Also by this author: Triangles, Crank, Burned

two-half-stars

How do you live your life if your past is based on a lie? A new novel in both verse and prose from #1 New York Times bestselling author, Ellen Hopkins.

Arielle’s life is a blur of new apartments, new schools, and new faces. Since her mother abandoned the family, Arielle has lived nomadically with her father as he moves from job to job. All she’s ever wanted is to stay in one place for an entire school year, and it looks like she might finally get her wish. With a real friend, Monica, who might be even more than a friend soon, things are starting to look up.

But Arielle’s life is upended—and not by her father, but by her mom, who reveals that she never left Arielle. Instead, Arielle’s father kidnapped her, and her mom has been left searching ever since. She wants to take Arielle away, but Arielle has no connection with her mother, and despite everything, still loves her father. How can she choose between the mother she’s been taught to mistrust and the father who sewed that suspicion?

Not one person
on this planet cares about you.

No one but Daddy, who loves you
more than anything in the whole wide
world, and would lay down his life
for you. You remember that, hear me?

I heard those words too often
in any number of combinations
Almost always they came floating
in a fog of alcohol and tobacco.

Arielle has only ever known her dad from an early age. Dependable yet temperamental, he’s taken care of her for years on his own. Bounced from house to house and different woman to woman, Arielle and her father have finally settled down long enough in a town for her to begin to get comfortable. She’s joined the girls basketball team, she’s made friends, and she’s discovered a side of her sexuality that she fears. She’s never had a mom because according to her dad, she left both of them for her lesbian lover. Coming out to her father as the same would be beyond reckless.

Maya has a difficult relationship with her mother. She ran her father out of the house and joined Scientology, expecting Maya to do the same. When her mother tells her they’ll be moving from Texas to Sea Org in Los Angeles, a Scientology organization, she concocts a way to avoid having to go: she gets pregnant. The father, Sergeant Jason Ritter, proposes to her and she feels relief at finally escaping her mother but she’s traded one bad situation for another.

Funny How the Brain
Manages damage control,
conveniently curtaining
windows that overlook
certain footpaths into the past.

I try to keep the shades drawn.

Anything by Ellen Hopkins is bound to pack a punch with the types of subjects she tackles and The You I’ve Never Known is no different.
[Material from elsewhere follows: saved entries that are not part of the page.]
1. wurtzite GaN with substitutional Zn on 12.5% of cations, charge-compensated by N vacancies on 4.17% of the N sublattice, zero stress, one Ga42Zn6N46 special quasirandom structure (SQS), single-domain: DFT-r2SCAN (remark: not checked against measurements) second-order elastic constant C11 310 GPa, second-order elastic constant C12 119 GPa, second-order elastic constant C13 89 GPa, second-order elastic constant C33 343 GPa, second-order elastic constant C44 81 GPa
2. interstitial H near the pseudomorphic Al0.25Ga0.75N/GaN(0001) interface, 5.0 Å into the Al0.25Ga0.75N from interface 1, the Ga face, (0001), of GaN against Al0.25Ga0.75N, bonded to 1 Ga + 1 N at charge +1, bonded to 1 Al + 2 Ga at charge -1: DFT-HSE06 (remark: one site in one model) M_tot (spin) for charge state -1 0.00 μB, shortest bond distance from the H atom, to a neighbouring Al, charge state -1 1.766 Å, partial charge of the hydrogen atom from intrinsic atomic orbitals, charge state -1 -0.27 e
3. amorphous In-Ga-Zn oxide (In:Ga:Zn = 3:1:1), Zn atom (bonded to 4 O; 3.94 Å from the defect) at an O vacancy holding one H (charge -1; as H on metal; the missing O was bonded to 2 In and 2 Zn; nearest metals Ga at 1.6 Å, In at 1.6 Å, Zn at 2.1 Å, Ga at 3.2 Å and Zn at 3.4 Å): LAK on r2SCAN geometries (remark: such values missed their lab check; a learned potential made the glass; it may ionize in a larger cell; metals trap two of the electrons, and in HSE06 such forms are almost never as stable as charge +1; the sign means little, as η is near 1) ⁶⁷Zn NMR quadrupolar coupling parameter C_Q -12.7 MHz
4. Ba-substituted perovskite SrZrO3 (6 Ba on Sr sites per 8 formula units), one quasirandom cell at its zero-stress lattice parameters, P21/m space group, pseudocubic axes ordered a ≤ b ≤ c: DFT-PBEsol (remark: the same calculation in PBEsol on the r2SCAN+rVV10 structure missed its lab check) aa component of the electronic dielectric tensor 4.86, ε^∞_bb 4.86, clamped-ion dielectric constant in the c direction 4.93
5. InGaZnO4 (amorphous, bare surface), O atom (bonded to Mo, and to Ga of the surface) of intact adsorbed MoO2Cl2, 0.86 nm⁻² coverage: PBEsol ΔSCF on r2SCAN+rVV10 geometries (remark: its lab check passed, but had no case like this; one small patch, and a learned potential made the glass; partly dissociated, with a bond stretched by over 18%; at best metastable, as a reacted form is lower; less sure, as electrons probably drifted into a level that the hole pulls down) O 1s BE (vs. E_vac of the adsorbate-free surface, one-point calibration to experiment) 537.17 eV, O 1s binding energy shift relative to the substrate peak 1.08 eV
6. gas-phase reaction LaCp2(OtBu) → LaCp2 + OtBu: PBE0-D3(BJ) La-O internuclear distance to the outgoing ligand in the undissociated reactant 2.127 Å, total WMBO to the leaving ligand 1.07, relaxed bond stiffness (inverse compliance) of the bond being cleaved 243 N/m, q_Bader(LG), reactant (LG = leaving group) -0.70 e, ΔE_elec for dissociation into unrelaxed fragments 477 kJ/mol
7. RuAl (Pm-3m), Al vacancy: DFT-r2SCAN (remark: this method missed its lab check on diffusion in compounds; its lowest form is Ru vacancy plus Ru on Al's site; uses lower magnetic states in which it wasn't relaxed) diffusion barrier 2.70 eV, activation energy for diffusion (formation + migration), stoichiometric crystal at 300 °C 5.21 eV, energy of the migration saddle point above the unreconstructed defect configuration 1.85 eV
8. gas-phase reaction ZnMe(tBu) → ZnMe + tBu: a collision-limit estimate on r2SCAN-D4//PBE0-D3(BJ) (remark: not checked against measurements) log₁₀ of the upper-bound high-pressure-limit rate coefficient in s⁻¹ at 200 °C -5.3, log₁₀ of the upper-bound high-pressure-limit rate coefficient in s⁻¹ at 300 °C -1.0, log₁₀ of the upper-bound high-pressure-limit rate coefficient in s⁻¹ at 400 °C 1.9
9. zinc-blende aluminium arsenide (F-43m, No. 216), lanthanum substitutional on aluminum (La_Al), 1 × 10²⁰ neutral defects per cubic centimeter: r2SCAN + T-matrix and Boltzmann transport (remark: this method missed its lab check) relative decrease in lattice thermal conductivity κ_L at 300 K 74 %, defect contribution to the thermal resistivity at 300 K 29 m K/kW
10. CH2N_ad → CH2_ad + N_ad on TiSi2(021) (C49 phase, Si termination, axes b > c > a): optB88-vdW//rev-vdW-DF2 (remark: not checked against measurements) reaction energy for separately adsorbed reactants and products -0.64 eV
11. Sn_i in amorphous AlN, charge state 0, averaged over the lowest-energy site in each cell: HSE06 on r2SCAN geometries (remark: not checked against measurements; a learned potential made the glass; the glass settled further in some cells) E_sol (ref. free Sn atom) -0.52 eV
12. dissociation of adsorbed Mo(CO) into Mo* and CO* on Mo(110): harmonic transition-state theory on RPBE//rev-vdW-DF2 200 °C forward rate constant, log10(k/s⁻¹) 12.6, 300 °C forward rate constant, log10(k/s⁻¹) 12.9, 400 °C forward rate constant, log10(k/s⁻¹) 13.1, log₁₀(k_−1/s⁻¹), reverse step, per site with θ = 1 for each reacting adsorbate, T = 300 °C 13.1
13. thermal atomic layer deposition of Ir on Ir(111) using IrCl(CO)3, CH3CH2I and H2, pulsed in that order, doses: 10 Pa for 2 s then 100 Pa for 10 s then 100 Pa for 10 s, with 5 s purges: a mean-field microkinetic model on r2SCAN+rVV10//rev-vdW-DF2 (worse than guessing on published processes) (remark: this model missed its lab check; the model has no sink for the precursor's carbon, so any that stays limits growth) ALD window lower temperature limit, 50–400 °C scan 125 °C
14. zircon-type hafnium orthosilicate, nitrogen substitutional on oxygen (N_O), charge +2, spin 1/2, about C1 symmetry, nucleus: Hf with 8 O at 2.03 to 2.49 Å, 3.4 Å from the atom with the most spin: PBEsol on HSE06 geometries (remark: a lower, rearranged state exists; the isotropic part lacks core polarization) isotropic hyperfine coupling constant of ¹⁷⁷Hf 5.45 MHz, ¹⁷⁷Hf anisotropic hyperfine parameter b (A∥ = a + 2b) 1.19 MHz
15. Si vacancy with added 4 H near the interface of SiO2 on the polar faces of 4H-SiC, Si-face (0001) 4H-SiC under study at interface 1 with SiO2, defect depth 3.2 Å in the 4H-SiC: HISS (remark: one site in one model; shallow levels aren't counted) charge state stable throughout the bandgap of 4H-SiC 0.00 e
16. the reaction Al(C2H5)3* → Al(C2H5)2* + C2H5* on Al/Sc-terminated Al3Sc(111) precovered with 10.3 Sc per nm², 1.16 nm² cell: harmonic transition-state theory on optB88-vdW//rev-vdW-DF2 (remark: the same calculation in rev-vdW-DF2 missed its lab check on clean surfaces' barriers; the saddle has no imaginary mode on a rigid slab; the surface itself rearranges; the program warned about an electronic state; may be too fast, as any rise to the separated fragments isn't counted) base-10 logarithm of the reactive sticking coefficient at 300 °C 0.0
17. oxygen vacancy (V_O) close to the interface between amorphous HfO2 and amorphous Al2O3, distance to interface 2 = 0.5 Å, in a-HfO2, nearest neighbors 1 × Al, 3 × Hf: DFT-HSE06 (remark: one site in one model; a metastable level; not converged with the cell's size; a lower structure may be missing; this method missed its lab check; includes rebonding) ε_vert(+1→+2) − E_VBM(a-HfO2) 1.81 eV, E_rel (q: +1 → +2, after the vertical transition) 2.54 eV, 1D configuration coordinate offset ΔQ, charge states +2/+1 21.7 amu^½ Å
18. polar Pca2₁ ZrO2 containing Mn on 9.38% of cation sites together with compensating O-site vacancies on 4.69% of O sites, stress-free, one Zr29Mn3O61 SQS, monodomain, 1 = long axis, 3 = polarization direction with fluorite as the nonpolar reference: r2SCAN+rVV10 (remark: not checked against measurements; a more distorted form of the stress-free polar phase is lower) piezoelectric stress constant e33 -0.62 C m⁻², piezoelectric stress constant e31 -0.06 C m⁻², piezoelectric stress constant e32 -1.05 C m⁻², piezoelectric stress constant e15 0.21 C m⁻², piezoelectric stress constant e24 0.85 C m⁻²
19. HfZrO4 (Pc), La on Hf's site, polar orthorhombic phase, Hf and Zr in alternate (001) planes, charge +1, spin 1, about C1 symmetry, nucleus: Zr with 7 O at 2.03 to 2.28 Å, 7.62 Å from the atom with the most spin: DFT-HSE06 (remark: a lower, rearranged state exists; the defect's images may have set the spin's place; the isotropic part is numerically unsure by about 3 MHz; the isotropic part lacks core polarization) a_iso(⁹¹Zr) -7.18 MHz
20. amorphous phase of In-Ga-Zn-O with 4:1:1 cation stoichiometry, O atom (bonded to 2 Ga and 1 Zn; 2.85 Å from the defect) at an O vacancy (charge 0; the missing O was bonded to 2 In and 2 Ga; nearest metals Ga at 1.5 Å, Ga at 1.7 Å, In at 2.3 Å, In at 2.4 Å and Ga at 3.4 Å): DFT-r2SCAN (remark: not checked against measurements; a learned potential made the glass; the structure isn't a minimum in HSE06; with the core hole its sign may differ) initial-state oxygen 1s core-electron binding energy minus its mean value in the film without defects -0.14 eV, initial-state O 1s core-level binding energy shift relative to the same atom in the defect-free structure 0.06 eV
21. OH-terminated amorphous Al2O3 (7.2 OH nm⁻²), reaction Mo(CO)6 → Mo(CO)5* + CO at a full inhibitor layer of butylamine (bound by BuNH2 + OH* → C4H10N* + H2O; 3.6 per nm²), 1.11 nm² supercell: optB88-vdW//r2SCAN+rVV10 (remark: not checked against measurements; an unconfirmed saddle; one patch of a glass that a learned potential made; the slab has a lower form) E_TS − E(separated reactants) 0.61 eV, surface reaction barrier starting from the adsorbed state 1.27 eV
22. one Bi atom on free-standing monolayer 1H-MoS2 with a 21.8° tilt boundary of pentagons and heptagons, with S-S bonds, at the transition state for passing through: r2SCAN+rVV10 vertical distance from the sheet midplane 0.37 Å, Bader charge on the Bi atom 1.11 e, nearest-neighbor Bi–S distance 2.48 Å, nearest-neighbor Bi–Mo distance 2.75 Å, distortion energy of the sheet 3.80 eV
23. bare W(110), etch step NF3(g) → F (on 1 W) + NF2 (on 1 W) (NF3 breaking its N-F bond), 1.13 nm² cell: transition-state theory on RPBE//r2SCAN+rVV10 (remark: not checked against measurements) log10 of the reaction rate per free site (s⁻¹) from the gas at 1 Torr and 600 °C 0.7
24. an isolated pair of neutral Ge and Xe atoms, lowest electronic state found, classical scattering by the repulsive part of the potential, by centre-of-mass energy: scalar-relativistic MP2 (remark: not checked against measurements) transport cross section at 100 eV 5.06 Å², transport cross section at 300 eV 3.09 Å²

This time she deals with abandonment, sexuality, and abuse, but it felt much more passive than some of her past stories. I’m always incredibly fond of her dual storylines and trying to determine the connection before the big reveal. While her stories are always lengthy in page count, the time it took for that big reveal to happen seemed to be dragged out for longer than was necessary. Often with Hopkins’ writing style, you find yourself getting lost in the beauty of her words. She still used verse as her main writing style and her typical formatting is there but it was much less lyrical and much more dense with a lot of backstory that lacked the passion her stories usually have. The main issue was with how the parents are portrayed. Her villains come in many forms, but in this story, they were the parents of both Maya and Arielle. They were both written as manic and often terrifying people, with little to no redeeming qualities. It was all black, no white, and definitely no gray area, and this lack of complexity caused them to come off as caricatures and nothing more.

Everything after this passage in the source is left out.